● **Task details**
Where the string "parallel" occurs in the material below, report the whole line.

++++++++++++++++++++

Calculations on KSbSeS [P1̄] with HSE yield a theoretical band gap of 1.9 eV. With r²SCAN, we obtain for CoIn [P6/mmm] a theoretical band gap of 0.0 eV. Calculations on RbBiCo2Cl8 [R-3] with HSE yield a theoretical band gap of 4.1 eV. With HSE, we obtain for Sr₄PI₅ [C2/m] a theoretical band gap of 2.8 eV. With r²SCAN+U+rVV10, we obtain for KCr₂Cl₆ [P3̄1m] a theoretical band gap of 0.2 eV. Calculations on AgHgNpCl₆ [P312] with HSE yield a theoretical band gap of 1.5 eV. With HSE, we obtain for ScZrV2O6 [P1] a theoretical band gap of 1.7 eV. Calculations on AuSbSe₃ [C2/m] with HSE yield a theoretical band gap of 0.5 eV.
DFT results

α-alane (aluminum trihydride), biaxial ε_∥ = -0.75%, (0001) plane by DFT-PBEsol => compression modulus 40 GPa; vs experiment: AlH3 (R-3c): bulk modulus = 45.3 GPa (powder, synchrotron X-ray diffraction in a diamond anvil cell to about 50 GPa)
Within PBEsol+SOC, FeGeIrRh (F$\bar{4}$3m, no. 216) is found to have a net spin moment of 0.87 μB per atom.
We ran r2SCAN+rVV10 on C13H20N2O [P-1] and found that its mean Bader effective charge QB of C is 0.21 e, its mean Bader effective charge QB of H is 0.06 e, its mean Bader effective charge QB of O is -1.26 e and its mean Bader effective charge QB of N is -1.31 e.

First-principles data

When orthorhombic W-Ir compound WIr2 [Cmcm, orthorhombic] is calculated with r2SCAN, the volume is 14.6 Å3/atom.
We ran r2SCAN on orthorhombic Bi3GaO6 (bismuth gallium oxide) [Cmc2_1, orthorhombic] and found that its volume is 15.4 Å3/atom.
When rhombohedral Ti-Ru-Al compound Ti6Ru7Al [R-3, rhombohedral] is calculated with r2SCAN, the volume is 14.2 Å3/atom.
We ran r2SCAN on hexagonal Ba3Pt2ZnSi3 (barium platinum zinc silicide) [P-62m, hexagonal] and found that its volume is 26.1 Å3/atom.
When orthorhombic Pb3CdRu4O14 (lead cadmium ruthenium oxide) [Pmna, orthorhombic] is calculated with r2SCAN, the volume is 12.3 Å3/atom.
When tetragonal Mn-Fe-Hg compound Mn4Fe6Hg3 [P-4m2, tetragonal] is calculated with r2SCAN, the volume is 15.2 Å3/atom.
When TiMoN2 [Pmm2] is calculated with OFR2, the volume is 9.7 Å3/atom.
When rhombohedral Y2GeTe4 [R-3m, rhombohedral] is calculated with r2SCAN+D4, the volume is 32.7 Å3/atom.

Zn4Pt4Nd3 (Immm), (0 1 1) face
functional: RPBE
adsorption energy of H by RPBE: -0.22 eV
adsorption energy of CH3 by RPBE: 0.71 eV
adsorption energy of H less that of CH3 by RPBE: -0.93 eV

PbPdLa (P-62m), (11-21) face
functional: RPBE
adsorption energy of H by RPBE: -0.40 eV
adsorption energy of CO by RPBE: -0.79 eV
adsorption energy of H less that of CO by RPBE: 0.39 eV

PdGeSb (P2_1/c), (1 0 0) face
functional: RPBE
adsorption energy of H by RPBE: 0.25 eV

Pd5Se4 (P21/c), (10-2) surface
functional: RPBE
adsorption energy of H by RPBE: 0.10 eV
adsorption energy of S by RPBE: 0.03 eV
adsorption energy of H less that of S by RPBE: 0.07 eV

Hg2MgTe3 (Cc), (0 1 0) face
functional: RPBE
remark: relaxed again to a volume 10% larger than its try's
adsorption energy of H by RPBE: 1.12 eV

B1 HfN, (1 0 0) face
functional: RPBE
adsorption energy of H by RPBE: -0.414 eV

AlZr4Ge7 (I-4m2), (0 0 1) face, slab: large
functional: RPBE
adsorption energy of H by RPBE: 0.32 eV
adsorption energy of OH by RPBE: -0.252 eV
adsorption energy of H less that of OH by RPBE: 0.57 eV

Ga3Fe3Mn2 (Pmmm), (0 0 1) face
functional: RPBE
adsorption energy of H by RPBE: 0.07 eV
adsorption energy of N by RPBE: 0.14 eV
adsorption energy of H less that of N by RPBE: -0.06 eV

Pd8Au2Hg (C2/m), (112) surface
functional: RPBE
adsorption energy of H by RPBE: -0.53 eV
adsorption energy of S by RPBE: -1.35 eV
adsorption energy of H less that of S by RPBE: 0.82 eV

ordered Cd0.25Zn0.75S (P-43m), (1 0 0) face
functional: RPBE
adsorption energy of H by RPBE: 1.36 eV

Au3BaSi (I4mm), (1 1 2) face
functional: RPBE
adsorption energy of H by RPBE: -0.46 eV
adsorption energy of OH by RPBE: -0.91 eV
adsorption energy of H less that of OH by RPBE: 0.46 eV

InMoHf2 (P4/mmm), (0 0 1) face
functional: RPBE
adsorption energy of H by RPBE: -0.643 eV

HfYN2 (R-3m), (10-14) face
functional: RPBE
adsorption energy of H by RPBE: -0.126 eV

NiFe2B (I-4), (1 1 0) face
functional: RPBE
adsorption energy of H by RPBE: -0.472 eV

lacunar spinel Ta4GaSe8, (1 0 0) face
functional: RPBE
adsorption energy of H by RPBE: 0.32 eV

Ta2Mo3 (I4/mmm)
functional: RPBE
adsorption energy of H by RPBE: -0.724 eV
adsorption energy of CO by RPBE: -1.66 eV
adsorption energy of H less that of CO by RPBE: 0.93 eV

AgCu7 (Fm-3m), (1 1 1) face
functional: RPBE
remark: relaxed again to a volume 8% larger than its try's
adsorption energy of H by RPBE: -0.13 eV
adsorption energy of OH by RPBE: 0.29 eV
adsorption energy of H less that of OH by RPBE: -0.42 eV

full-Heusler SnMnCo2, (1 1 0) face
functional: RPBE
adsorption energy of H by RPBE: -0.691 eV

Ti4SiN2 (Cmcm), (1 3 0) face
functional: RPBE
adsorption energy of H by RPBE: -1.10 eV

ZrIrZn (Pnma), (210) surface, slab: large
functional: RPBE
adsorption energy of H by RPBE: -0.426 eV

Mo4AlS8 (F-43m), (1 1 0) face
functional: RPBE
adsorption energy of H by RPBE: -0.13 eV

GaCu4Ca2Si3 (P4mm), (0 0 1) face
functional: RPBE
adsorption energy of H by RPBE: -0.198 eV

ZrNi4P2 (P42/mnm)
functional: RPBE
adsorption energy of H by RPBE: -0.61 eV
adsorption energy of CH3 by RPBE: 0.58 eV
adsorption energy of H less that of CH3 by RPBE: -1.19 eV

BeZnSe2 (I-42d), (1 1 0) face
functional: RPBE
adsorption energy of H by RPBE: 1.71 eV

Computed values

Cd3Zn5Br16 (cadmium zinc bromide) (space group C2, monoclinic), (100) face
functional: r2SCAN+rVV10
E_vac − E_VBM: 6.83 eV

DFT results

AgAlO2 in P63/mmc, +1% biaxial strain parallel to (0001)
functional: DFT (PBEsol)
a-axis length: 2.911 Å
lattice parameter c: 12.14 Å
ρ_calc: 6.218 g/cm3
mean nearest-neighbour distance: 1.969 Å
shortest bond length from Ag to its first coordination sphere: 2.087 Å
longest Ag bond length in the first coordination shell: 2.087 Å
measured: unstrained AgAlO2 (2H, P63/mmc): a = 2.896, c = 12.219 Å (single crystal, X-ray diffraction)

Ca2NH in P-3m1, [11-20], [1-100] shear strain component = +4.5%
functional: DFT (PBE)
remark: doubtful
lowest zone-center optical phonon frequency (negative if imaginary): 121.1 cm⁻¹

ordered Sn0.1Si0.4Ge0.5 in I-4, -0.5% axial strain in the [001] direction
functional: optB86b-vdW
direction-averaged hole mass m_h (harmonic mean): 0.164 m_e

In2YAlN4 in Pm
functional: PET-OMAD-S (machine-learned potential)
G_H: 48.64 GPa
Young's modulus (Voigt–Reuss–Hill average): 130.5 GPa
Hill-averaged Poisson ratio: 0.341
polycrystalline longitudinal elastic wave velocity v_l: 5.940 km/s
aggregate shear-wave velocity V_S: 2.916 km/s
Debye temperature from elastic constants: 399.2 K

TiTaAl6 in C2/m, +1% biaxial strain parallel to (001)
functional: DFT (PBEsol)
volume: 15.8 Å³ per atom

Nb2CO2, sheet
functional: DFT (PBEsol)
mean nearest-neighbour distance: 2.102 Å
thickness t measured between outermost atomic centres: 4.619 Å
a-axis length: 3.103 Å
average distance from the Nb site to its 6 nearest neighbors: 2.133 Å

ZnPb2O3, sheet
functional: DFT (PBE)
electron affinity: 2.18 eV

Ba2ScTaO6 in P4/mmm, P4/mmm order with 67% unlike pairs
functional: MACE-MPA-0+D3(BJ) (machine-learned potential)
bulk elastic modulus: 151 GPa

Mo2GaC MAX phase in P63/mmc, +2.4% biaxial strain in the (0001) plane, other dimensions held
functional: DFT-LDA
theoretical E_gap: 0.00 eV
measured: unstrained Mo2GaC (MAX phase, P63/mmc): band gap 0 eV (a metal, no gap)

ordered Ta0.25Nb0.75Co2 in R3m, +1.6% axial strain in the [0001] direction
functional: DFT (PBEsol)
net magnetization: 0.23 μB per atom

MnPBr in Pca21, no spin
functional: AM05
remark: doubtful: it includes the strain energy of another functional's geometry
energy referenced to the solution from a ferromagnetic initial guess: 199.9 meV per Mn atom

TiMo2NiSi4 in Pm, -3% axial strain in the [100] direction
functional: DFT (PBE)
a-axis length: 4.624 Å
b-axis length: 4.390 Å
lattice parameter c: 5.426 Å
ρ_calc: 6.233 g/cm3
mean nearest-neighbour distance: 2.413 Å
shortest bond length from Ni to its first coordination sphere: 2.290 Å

++++++++++++++++++++

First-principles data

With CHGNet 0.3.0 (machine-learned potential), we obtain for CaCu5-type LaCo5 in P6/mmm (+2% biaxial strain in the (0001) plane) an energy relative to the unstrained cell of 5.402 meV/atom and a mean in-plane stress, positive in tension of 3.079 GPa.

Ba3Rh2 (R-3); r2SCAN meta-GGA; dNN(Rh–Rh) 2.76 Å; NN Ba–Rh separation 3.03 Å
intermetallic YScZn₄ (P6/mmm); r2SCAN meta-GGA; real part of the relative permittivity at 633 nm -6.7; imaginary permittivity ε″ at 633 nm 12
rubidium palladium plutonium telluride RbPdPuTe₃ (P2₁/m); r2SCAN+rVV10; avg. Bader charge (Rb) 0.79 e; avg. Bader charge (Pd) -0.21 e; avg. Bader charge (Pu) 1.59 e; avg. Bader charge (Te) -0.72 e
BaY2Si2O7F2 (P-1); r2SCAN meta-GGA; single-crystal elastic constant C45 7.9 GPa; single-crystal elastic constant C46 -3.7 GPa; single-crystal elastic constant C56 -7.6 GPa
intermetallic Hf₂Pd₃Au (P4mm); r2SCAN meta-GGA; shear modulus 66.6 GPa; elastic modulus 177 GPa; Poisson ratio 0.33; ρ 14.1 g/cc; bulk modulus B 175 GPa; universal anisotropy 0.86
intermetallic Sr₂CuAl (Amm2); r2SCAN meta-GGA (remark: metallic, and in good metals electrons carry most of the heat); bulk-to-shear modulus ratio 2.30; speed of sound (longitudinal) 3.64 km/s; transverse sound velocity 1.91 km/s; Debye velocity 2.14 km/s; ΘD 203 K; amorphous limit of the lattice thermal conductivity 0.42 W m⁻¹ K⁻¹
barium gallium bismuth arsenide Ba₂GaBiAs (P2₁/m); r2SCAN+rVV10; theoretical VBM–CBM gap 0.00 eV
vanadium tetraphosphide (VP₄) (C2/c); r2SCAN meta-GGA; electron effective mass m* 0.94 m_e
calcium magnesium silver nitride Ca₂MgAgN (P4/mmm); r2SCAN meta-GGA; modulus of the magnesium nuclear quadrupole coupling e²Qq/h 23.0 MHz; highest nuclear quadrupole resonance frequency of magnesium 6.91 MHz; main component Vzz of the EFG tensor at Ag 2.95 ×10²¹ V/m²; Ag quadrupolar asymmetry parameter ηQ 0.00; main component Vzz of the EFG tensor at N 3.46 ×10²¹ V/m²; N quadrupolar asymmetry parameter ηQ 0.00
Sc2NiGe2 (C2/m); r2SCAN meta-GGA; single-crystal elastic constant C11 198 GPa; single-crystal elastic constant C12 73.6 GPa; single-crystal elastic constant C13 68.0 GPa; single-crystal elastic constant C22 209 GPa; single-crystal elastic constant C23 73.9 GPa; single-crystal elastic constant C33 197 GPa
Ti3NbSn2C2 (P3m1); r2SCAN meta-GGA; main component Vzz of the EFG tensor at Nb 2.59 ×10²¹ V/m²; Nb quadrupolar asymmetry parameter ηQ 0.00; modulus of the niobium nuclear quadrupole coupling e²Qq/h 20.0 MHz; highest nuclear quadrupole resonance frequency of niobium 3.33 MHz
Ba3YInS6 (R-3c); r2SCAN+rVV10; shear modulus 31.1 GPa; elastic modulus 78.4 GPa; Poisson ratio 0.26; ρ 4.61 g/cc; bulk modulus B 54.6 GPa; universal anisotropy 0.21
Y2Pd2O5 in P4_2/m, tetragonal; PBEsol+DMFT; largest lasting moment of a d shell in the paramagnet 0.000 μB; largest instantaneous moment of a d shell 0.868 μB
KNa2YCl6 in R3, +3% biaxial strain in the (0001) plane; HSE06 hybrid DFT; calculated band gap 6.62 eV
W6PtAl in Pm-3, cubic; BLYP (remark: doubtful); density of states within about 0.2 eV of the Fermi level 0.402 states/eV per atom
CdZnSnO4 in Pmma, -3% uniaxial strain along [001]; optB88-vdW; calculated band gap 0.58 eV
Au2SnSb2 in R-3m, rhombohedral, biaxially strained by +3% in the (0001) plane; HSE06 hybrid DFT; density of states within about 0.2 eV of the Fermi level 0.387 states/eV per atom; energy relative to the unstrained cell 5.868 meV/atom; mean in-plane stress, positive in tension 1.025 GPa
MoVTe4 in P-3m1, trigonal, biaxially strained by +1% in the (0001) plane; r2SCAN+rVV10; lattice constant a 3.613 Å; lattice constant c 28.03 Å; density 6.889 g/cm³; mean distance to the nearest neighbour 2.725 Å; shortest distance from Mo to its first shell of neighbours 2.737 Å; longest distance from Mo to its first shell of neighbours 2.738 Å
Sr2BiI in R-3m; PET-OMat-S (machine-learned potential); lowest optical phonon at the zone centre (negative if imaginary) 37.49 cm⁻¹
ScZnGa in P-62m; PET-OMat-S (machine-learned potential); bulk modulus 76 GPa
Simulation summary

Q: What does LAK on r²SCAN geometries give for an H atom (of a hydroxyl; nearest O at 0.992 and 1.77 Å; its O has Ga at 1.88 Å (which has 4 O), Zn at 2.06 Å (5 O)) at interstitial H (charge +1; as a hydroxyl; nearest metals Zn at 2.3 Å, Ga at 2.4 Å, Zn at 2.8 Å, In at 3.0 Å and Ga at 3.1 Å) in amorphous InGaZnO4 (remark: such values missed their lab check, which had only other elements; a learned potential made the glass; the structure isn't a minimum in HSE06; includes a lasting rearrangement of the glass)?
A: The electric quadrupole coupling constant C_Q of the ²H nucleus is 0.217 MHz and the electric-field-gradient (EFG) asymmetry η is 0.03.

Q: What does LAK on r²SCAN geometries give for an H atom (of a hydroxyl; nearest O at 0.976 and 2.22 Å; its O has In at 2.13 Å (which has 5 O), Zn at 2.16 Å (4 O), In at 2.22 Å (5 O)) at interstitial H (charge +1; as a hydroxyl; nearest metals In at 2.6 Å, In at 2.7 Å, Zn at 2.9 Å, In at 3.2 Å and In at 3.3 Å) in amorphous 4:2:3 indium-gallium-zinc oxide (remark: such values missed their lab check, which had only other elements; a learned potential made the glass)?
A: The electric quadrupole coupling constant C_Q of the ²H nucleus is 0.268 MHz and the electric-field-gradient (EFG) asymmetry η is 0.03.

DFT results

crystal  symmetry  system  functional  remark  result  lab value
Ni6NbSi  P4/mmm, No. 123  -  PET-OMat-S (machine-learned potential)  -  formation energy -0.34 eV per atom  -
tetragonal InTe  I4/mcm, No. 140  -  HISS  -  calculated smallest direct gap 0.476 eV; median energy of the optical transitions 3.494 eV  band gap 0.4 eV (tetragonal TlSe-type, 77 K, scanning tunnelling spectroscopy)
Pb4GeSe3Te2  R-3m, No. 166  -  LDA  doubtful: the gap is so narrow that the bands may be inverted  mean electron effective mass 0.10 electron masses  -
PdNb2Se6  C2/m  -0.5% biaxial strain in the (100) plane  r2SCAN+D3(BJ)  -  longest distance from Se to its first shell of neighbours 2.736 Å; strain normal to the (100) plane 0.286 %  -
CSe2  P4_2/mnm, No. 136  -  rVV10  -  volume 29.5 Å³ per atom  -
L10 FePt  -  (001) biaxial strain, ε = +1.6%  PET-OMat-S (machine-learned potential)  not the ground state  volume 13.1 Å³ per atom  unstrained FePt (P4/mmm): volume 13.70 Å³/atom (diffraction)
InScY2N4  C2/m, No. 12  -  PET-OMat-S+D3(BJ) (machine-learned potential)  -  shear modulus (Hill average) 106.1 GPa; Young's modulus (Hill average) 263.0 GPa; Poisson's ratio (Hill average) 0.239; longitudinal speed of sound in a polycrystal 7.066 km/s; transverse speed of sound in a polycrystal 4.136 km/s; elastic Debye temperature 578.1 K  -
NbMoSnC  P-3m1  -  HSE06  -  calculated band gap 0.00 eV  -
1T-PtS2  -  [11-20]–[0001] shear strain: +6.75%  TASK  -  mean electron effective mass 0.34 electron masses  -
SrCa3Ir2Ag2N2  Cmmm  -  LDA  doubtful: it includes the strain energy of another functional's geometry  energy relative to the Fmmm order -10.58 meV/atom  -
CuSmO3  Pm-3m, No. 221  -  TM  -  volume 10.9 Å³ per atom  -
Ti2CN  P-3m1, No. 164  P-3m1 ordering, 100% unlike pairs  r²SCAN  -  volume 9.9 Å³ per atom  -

++++++++++++++++++++

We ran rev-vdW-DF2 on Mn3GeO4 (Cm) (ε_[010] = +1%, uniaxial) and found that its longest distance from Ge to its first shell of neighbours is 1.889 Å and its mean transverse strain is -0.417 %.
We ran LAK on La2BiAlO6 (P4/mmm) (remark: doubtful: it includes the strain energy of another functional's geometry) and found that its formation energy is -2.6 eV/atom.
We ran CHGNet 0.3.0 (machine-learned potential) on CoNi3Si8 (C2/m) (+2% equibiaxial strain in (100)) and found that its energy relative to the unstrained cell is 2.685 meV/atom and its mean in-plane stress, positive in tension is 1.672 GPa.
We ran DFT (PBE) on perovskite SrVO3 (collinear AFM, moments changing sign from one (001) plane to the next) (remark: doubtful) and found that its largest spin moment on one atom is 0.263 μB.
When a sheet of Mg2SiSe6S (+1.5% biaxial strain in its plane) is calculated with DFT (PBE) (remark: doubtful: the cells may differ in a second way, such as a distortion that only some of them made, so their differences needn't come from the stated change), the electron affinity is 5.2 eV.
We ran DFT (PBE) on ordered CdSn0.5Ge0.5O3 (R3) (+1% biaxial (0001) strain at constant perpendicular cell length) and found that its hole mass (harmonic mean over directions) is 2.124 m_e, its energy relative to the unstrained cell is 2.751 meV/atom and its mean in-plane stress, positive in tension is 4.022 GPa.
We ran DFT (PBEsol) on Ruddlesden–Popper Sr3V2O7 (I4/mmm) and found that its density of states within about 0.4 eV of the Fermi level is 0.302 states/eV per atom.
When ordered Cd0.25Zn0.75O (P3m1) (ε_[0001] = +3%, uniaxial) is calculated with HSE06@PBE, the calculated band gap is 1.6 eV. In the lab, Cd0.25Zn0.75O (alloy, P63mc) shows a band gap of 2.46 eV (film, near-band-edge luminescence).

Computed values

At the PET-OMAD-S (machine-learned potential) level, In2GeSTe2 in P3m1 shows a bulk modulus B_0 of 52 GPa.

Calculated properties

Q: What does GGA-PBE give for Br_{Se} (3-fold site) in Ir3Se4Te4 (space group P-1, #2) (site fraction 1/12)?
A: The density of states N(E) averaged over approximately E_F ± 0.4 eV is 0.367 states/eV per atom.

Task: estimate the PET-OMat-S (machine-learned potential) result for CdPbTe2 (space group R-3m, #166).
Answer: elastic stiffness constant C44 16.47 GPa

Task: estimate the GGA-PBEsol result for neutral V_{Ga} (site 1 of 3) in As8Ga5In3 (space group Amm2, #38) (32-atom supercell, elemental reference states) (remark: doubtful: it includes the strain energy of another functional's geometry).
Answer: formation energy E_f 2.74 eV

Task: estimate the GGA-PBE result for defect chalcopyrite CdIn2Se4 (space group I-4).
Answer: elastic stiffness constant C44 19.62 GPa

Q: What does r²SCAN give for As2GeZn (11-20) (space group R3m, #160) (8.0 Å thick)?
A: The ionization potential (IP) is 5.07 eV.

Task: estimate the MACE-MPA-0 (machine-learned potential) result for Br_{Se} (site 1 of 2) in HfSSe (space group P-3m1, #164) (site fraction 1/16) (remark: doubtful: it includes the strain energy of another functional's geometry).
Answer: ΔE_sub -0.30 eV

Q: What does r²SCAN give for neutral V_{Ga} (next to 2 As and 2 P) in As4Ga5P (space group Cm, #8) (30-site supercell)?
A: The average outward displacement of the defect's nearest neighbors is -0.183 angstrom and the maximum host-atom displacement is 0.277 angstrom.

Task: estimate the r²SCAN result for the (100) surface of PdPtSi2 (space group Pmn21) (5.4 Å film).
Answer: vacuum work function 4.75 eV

++++++++++++++++++++

● **Exercise answer**
AgAlO2 in P63/mmc, +1% biaxial strain parallel to (0001)
TiTaAl6 in C2/m, +1% biaxial strain parallel to (001)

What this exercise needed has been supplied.